Please print only the top portion of the entries below, ending with the line that contains "r2SCAN run on CoNiBeB", exactly as written.

[Opening Material for the task section]

Calculated properties

HSE06 run on Bi31TcAs16S32 (Pm) finished: calculated band gap = 0.66 eV
r²SCAN+rVV10 run on Ra2PdO3 (Immm) finished: calculated band gap = 0.09 eV
HSE06 run on CaPtMoO6 (P312) finished: calculated band gap = 2.72 eV
an optimally tuned hybrid with spin-orbit coupling run on Mg4Sc5In3S16 (P2) finished: calculated band gap = 3.50 eV
HSE06 run on monoclinic gadolinium orthoniobate finished: calculated band gap = 5.25 eV; vs experiment: band gap 4.93 eV (monoclinic fergusonite, powder, UV-vis diffuse reflectance)
HSE06 run on Cd6SnO8 (Fm-3m) finished: calculated band gap = 1.44 eV
HSE06 run on Sc2AlSiSe4 (P-3m1) finished: calculated band gap = 1.52 eV
r²SCAN+rVV10 run on AgInHfS4 (P2/m) finished: calculated band gap = 0.31 eV
r2SCAN run on CoNiBeB (F-43m) finished: calculated band gap = 0.00 eV
r2SCAN run on CaCu2(BO3)2 (I-42m) finished: calculated band gap = 1.51 eV
HSE06 run on BiInTe (Pnma) finished: calculated band gap = 0.96 eV
PBE0 run on Ca16Hf15PoO48 (P-1) finished: calculated band gap = 5.56 eV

First-principles data

Q: What does r2SCAN give for Ni4Cu7Ga (space group P63)?
A: The density is 9.23 g/cm³, the energy above competing phases is 44 meV/atom, the cohesive energy is 4.11 eV/atom and the states at Fermi level is 0.46 per eV per atom.

Task: estimate the r2SCAN result for MoBAs (space group Cmmm).
Answer: density 7.04 g/cm³, cohesive energy 5.08 eV/atom and states at Fermi level 0.26 per eV per atom

Task: estimate the r2SCAN result for CuZnSc2GaO6 (space group P21/m).
Answer: density 4.88 g/cm³, energy above competing phases 26 meV/atom and cohesive energy 5.61 eV/atom

Task: estimate the r2SCAN result for CoNi2 (space group P-3m1).
Answer: density 9.23 g/cm³, energy above competing phases 19 meV/atom, cohesive energy 4.68 eV/atom and states at Fermi level 0.98 per eV per atom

- ScNbO4 [P-4m2]: WC computed Eg (direct) 2.066 eV [lab value: ScNbO4 (monoclinic wolframite-type, P2/c): band gap = 4.8 eV (powder, UV-vis diffuse reflectance)]
- CrCu4 [P-1]: DFT-PBEsol (remark: not the ground state) density 8.567 g/cm3, average nearest-neighbor distance 2.533 Å, lattice parameter a 3.634 Å, b 4.418 Å, lattice parameter c 4.429 Å, mean bond length between the Cu site and its 12 nearest neighbours 2.560 Å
YRhAl5 [P4/mmm], neutral Y-on-Al antisite (11-fold site), 56-atom cell, from the pure elements
functional: DFT-PBEsol
remark: doubtful
defect formation enthalpy ΔH$_f$: 1.44 eV

Y8GaGe3Te4 [R-3m], neutral Ga-on-Ge antisite, 32-atom cell, from the pure elements
functional: PET-OMat-S (machine-learned potential)
defect formation enthalpy ΔH$_f$: 1.12 eV

monoclinic Ga$_2$Al$_2$P$_3$As [Pm, no. 6], neutral Ga on the Al site (Ga$_{\mathrm{Al}}$) (next to 2 As and 2 P), relative to the pure elements, supercell of 32 atoms
functional: DFT-HSE06
remark: doubtful: it includes the strain energy of another functional's geometry
defect formation enthalpy ΔH$_f$: 0.38 eV

NiAgCu2 [I4/mmm], neutral Cu vacancy, 32-atom cell, from the pure elements
functional: DFT-HSE06
remark: doubtful: it includes the strain energy of another functional's geometry
defect formation enthalpy ΔH$_f$: 1.02 eV

orthorhombic Y$_5$Ni$_2$Sn [Fmmm, no. 69], neutral Sn on the Ni site (Sn$_{\mathrm{Ni}}$), relative to the pure elements, supercell of 32 atoms
functional: DFT-PBEsol
defect formation enthalpy ΔH$_f$: -0.84 eV

rhombohedral RuCo$_2$PtAl$_4$ [R$\bar{3}$m, no. 166], neutral Ru on the Pt site (Ru$_{\mathrm{Pt}}$), relative to the pure elements, supercell of 32 atoms
functional: DFT-HSE06
remark: doubtful: it includes the strain energy of another functional's geometry
defect formation enthalpy ΔH$_f$: -0.37 eV

ScZnCrO4 [Imma], neutral Zn-on-Sc antisite, 28-atom cell, from the pure elements
functional: DFT-r2SCAN
defect formation enthalpy ΔH$_f$: 6.45 eV

orthorhombic Ta$_3$Ru$_4$Cu [Pmmm, no. 47], neutral missing Ru atom (v$_{\mathrm{Ru}}$) (next to 2 Cu, 6 Ru and 6 Ta), relative to the pure elements, supercell of 32 atoms
functional: DFT-PBEsol
defect formation enthalpy ΔH$_f$: 2.24 eV

Y3PtGa3 [P-1], neutral Pt-on-Ga antisite (next to 1 Ga and 3 Pt), 28-atom cell, from the pure elements
functional: PET-OMat-S (machine-learned potential)
defect formation enthalpy ΔH$_f$: -0.47 eV

tetragonal WRhPtNi [I$\bar{4}$m2, no. 119], neutral missing Ni atom (v$_{\mathrm{Ni}}$), relative to the pure elements, supercell of 32 atoms
functional: DFT-r2SCAN
defect formation enthalpy ΔH$_f$: 1.36 eV

trigonal Ga$_4$NP$_2$As [P3m1, no. 156], neutral Ga on the As site (Ga$_{\mathrm{As}}$), relative to the pure elements, supercell of 32 atoms
functional: r2SCAN+D3(BJ)-ATM
defect formation enthalpy ΔH$_f$: 1.56 eV

LaPtAlO6 [P312], neutral Pt interstitial, 27-atom cell, from the pure elements
functional: DFT-PBEsol
defect formation enthalpy ΔH$_f$: -1.83 eV

monoclinic ordered In$_{0.625}$Al$_{0.375}$As [Cm, no. 8], neutral missing As atom (v$_{\mathrm{As}}$) (site 3 of 8), relative to the pure elements, supercell of 32 atoms
functional: DFT-HSE06
remark: doubtful: it includes the strain energy of another functional's geometry
defect formation enthalpy ΔH$_f$: 2.58 eV

orthorhombic Al$_6$P$_2$As$_3$Sb [Pmm2, no. 25], neutral As on the Al site (As$_{\mathrm{Al}}$) (site 4 of 6), relative to the pure elements, supercell of 24 atoms
functional: DFT-HSE06
remark: doubtful: it includes the strain energy of another functional's geometry
defect formation enthalpy ΔH$_f$: 2.91 eV

monoclinic In$_4$Ga$_4$SeTe$_7$ [Pm, no. 6], neutral Se on the Ga site (Se$_{\mathrm{Ga}}$) (site 3 of 4), relative to the pure elements, supercell of 32 atoms
functional: r2SCAN+rVV10
remark: doubtful: it includes the strain energy of another functional's geometry
defect formation enthalpy ΔH$_f$: 1.80 eV

tetragonal La$_4$Rh [I4$_1$/amd, no. 141], neutral La on the Rh site (La$_{\mathrm{Rh}}$), Rh-rich environment, 30 atoms per supercell
functional: DFT-PBEsol
defect formation enthalpy ΔH$_f$: 3.33 eV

Computed values

rocksalt CsH was studied in HSE06@PBE, where its calculated direct band gap equals 3.164 eV. Experimentally, it has a band gap of 4.4 eV (at zero pressure).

[Closing Material for the task section]

> **Solution**:
Calculated properties

HSE06 run on Bi31TcAs16S32 (Pm) finished: calculated band gap = 0.66 eV
r²SCAN+rVV10 run on Ra2PdO3 (Immm) finished: calculated band gap = 0.09 eV
HSE06 run on CaPtMoO6 (P312) finished: calculated band gap = 2.72 eV
an optimally tuned hybrid with spin-orbit coupling run on Mg4Sc5In3S16 (P2) finished: calculated band gap = 3.50 eV
HSE06 run on monoclinic gadolinium orthoniobate finished: calculated band gap = 5.25 eV; vs experiment: band gap 4.93 eV (monoclinic fergusonite, powder, UV-vis diffuse reflectance)
HSE06 run on Cd6SnO8 (Fm-3m) finished: calculated band gap = 1.44 eV
HSE06 run on Sc2AlSiSe4 (P-3m1) finished: calculated band gap = 1.52 eV
r²SCAN+rVV10 run on AgInHfS4 (P2/m) finished: calculated band gap = 0.31 eV
r2SCAN run on CoNiBeB (F-43m) finished: calculated band gap = 0.00 eV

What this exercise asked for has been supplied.